• **What you should do**: Locate every line below that contains the word "hexagonal" and copy it.

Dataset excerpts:

Calculations on the (10-14) surface of KTiO2 (R-3m) with GGA-PBE yield an electron work function of 1.9 eV.
Calculations on Rb3K5Nb8N16 (P1) with r2SCAN meta-GGA yield an average volume per atom of 19 Å3/atom.
With r²SCAN+U, we obtain for neutral Vac_O in BaCu₂MnO₆ (R3̄, rhombohedral) a vacancy-induced change in total magnetic moment of -4 μB.
Calculations on the (001) surface of Ta2Sb (P4/nmm) with r2SCAN meta-GGA yield an electron work function of 4.5 eV.
With our DFT code (PBEsol+U), we obtain for a hole in corundum In2O3 at strains of +2% and −3% an EST of 0.998 eV, a hopping barrier height of 0.435 eV and a vertical trap depth of 2.35 eV.
Calculations on LaErAl₄ (F4̄3m, cubic) with r2SCAN meta-GGA yield a ρ_calc of 5.44 g/cc, an energy relative to competing phases of 38 meV atom⁻¹ and a DOS at the Fermi level of 0.83 per eV per atom.
With r2SCAN meta-GGA, we obtain for the (100) surface of PdSbTe (P213) an electron work function of 4.7 eV.
With r2SCAN meta-GGA, we obtain for a (101̄0)-oriented Rh₇B₃ surface (P6₃mc, hexagonal) an electron work function of 4.8 eV.
Calculations on Ba₂Ru₃ZnP₄ (P4/nmm, tetragonal) with r²SCAN+rVV10 yield a ρ_calc of 6.37 g/cc, an energy relative to competing phases of 7 meV atom⁻¹, a cohesion energy of 5.05 eV/atom and a DOS at the Fermi level of 0.26 per eV per atom.
Calculations on PtBe₅ (F4̄3m, cubic) with r²SCAN+rVV10 yield an average volume per atom of 9 Å3/atom.
Calculations on Cu: the Cu(111) surface with 1 Cl, 2 O and 1 H added, structure adae8d with our DFT code (PBEsol) yield a total energy change from the initial state of -0.84 eV.
With r²SCAN with core polarisation, we obtain for the NV⁻ center in diamond (0.57% ¹³C) with Ge at both the cap and back sites under (+2, +2, −2)% strain a Fermi contact hyperfine coupling a of ¹³C at C1 of 178 MHz.
With HSE06+D3, we obtain for BiCdO2I (Amm2) a formation energy from the elements of -1.0 eV/atom.
Calculations on neutral Vac_S in Zr₂Sb₂S₇ (P3̄m1, trigonal) (S-rich growth conditions) with r²SCAN+rVV10 yield a defect formation energy of 1.1 eV.
With r2SCAN meta-GGA, we obtain for BaTh₂Cu₆ (P6/mmm, hexagonal) a ρ_calc of 8.59 g/cc, a cohesion energy of 4.26 eV/atom and a DOS at the Fermi level of 0.50 per eV per atom.
Calculations on the Rh-terminated Rh/Ni bilayer on Ru(0001) at 190 °C and an imposed strain ε = −2% with RPBE harmonic vibrations yield a stretching frequency ν(C–O) for top-site CO of 2031 1/cm.
With r2SCAN meta-GGA, we obtain for Co2ZrGe (Fm-3m) a total magnetic moment per atom of 0.5 μB/atom.
Calculations on LaTaON₂ (Fmmm, orthorhombic) with HSE06 hybrid DFT yield a theoretical Eg of 1.6 eV. Experiment gives LaTaON2 (monoclinic perovskite, C2/m) a band gap of 1.95 eV (powder, UV-vis diffuse reflectance).
With VASP (PBE-TS), we obtain for microporous SiO₂ (IZA code ATO) at 370 K under a pressure of 4 bar (binary Xe/Kr, y_Xe = 20%) a selectivity of 11.6.
With r²SCAN+rVV10, we obtain for Ti₃SnH (Pm3̄m, cubic) a theoretical Eg of 0.0 eV.
Calculations on Si: the Si(001) surface with 2 Ge, 1 Si and 2 H added, structure c4ee3c with r2SCAN meta-GGA yield a total energy change from the initial state of -0.43 eV.
Calculations on Hᵢ in YNiIn (P6̄2m, hexagonal) with BEEF-vdW yield an Eb of one added H atom of 0.64 eV, a relaxation volume of one H interstitial of 2.2 Å3 and a total magnetic moment of the cell with one extra H atom relative to the pristine cell of 0.00 μB.
With r²SCAN+rVV10, we obtain for the (001) surface of ScOI (P4/nmm) an ionisation energy I at the semilocal level of 6.08 eV and an electron affinity Eea calculated with a semilocal XC functional of 3.74 eV.
Calculations on ordered Ga₀.₉₃₇₅Al₀.₀₆₂₅O₂H (P2, monoclinic) with r2SCAN meta-GGA yield a formation energy from the elements of -1.7 eV/atom.
With r2SCAN meta-GGA, we obtain for SrMgH4 (Cmc21) a theoretical Eg (direct) of 3.74 eV.
Calculations on KSrBi₂O₆ (Pmc2₁, orthorhombic) with GGA-PBEsol yield a total magnetic moment per atom of 0.0 μB/atom.
With r²SCAN+rVV10, we obtain for RbScTe₂ (R3̄m, rhombohedral) a ρ_calc of 4.76 g/cc, an energy relative to competing phases of -58 meV atom⁻¹ and a cohesion energy of 3.99 eV/atom.
Calculations on the (110) surface of Th3Rh (Pnma) with r2SCAN meta-GGA yield a surface energy σ of 1.2 J m-2.
Calculations on a (010)-oriented U₂W₃Si₄ surface (P2₁/c, monoclinic) with r2SCAN meta-GGA yield an electron work function of 3.1 eV.
With r2SCAN meta-GGA, we obtain for ThNi₄In (F4̄3m, cubic) (remark: the magnetic order is undecided) a maximum magnetic moment on an individual atom of 0.13 μB, a net magnetization of 0.05 T, a magnitude of the spin polarization at the Fermi level of 14 % and an energetic preference for ferromagnetism over the lowest-lying alternative ordering of 1 meV per magnetic atom.
Calculations on 1.5 µm of Al3InP4, doped to 2e15 cm⁻³ with diode avalanche simulation with ionisation coefficients from HSE06-matched PBE bands and PBE phonons yield a VBD of 96.6 V.
Calculations on a (111)-oriented TbNi₄Pb surface (F4̄3m, cubic) with RPBE yield an adsorption energy of atomic carbon at the GGA-RPBE level of 1.58 eV.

• **Exercise solution**:
With r2SCAN meta-GGA, we obtain for a (101̄0)-oriented Rh₇B₃ surface (P6₃mc, hexagonal) an electron work function of 4.8 eV.
With r2SCAN meta-GGA, we obtain for BaTh₂Cu₆ (P6/mmm, hexagonal) a ρ_calc of 8.59 g/cc, a cohesion energy of 4.26 eV/atom and a DOS at the Fermi level of 0.50 per eV per atom.
Calculations on Hᵢ in YNiIn (P6̄2m, hexagonal) with BEEF-vdW yield an Eb of one added H atom of 0.64 eV, a relaxation volume of one H interstitial of 2.2 Å3 and a total magnetic moment of the cell with one extra H atom relative to the pristine cell of 0.00 μB.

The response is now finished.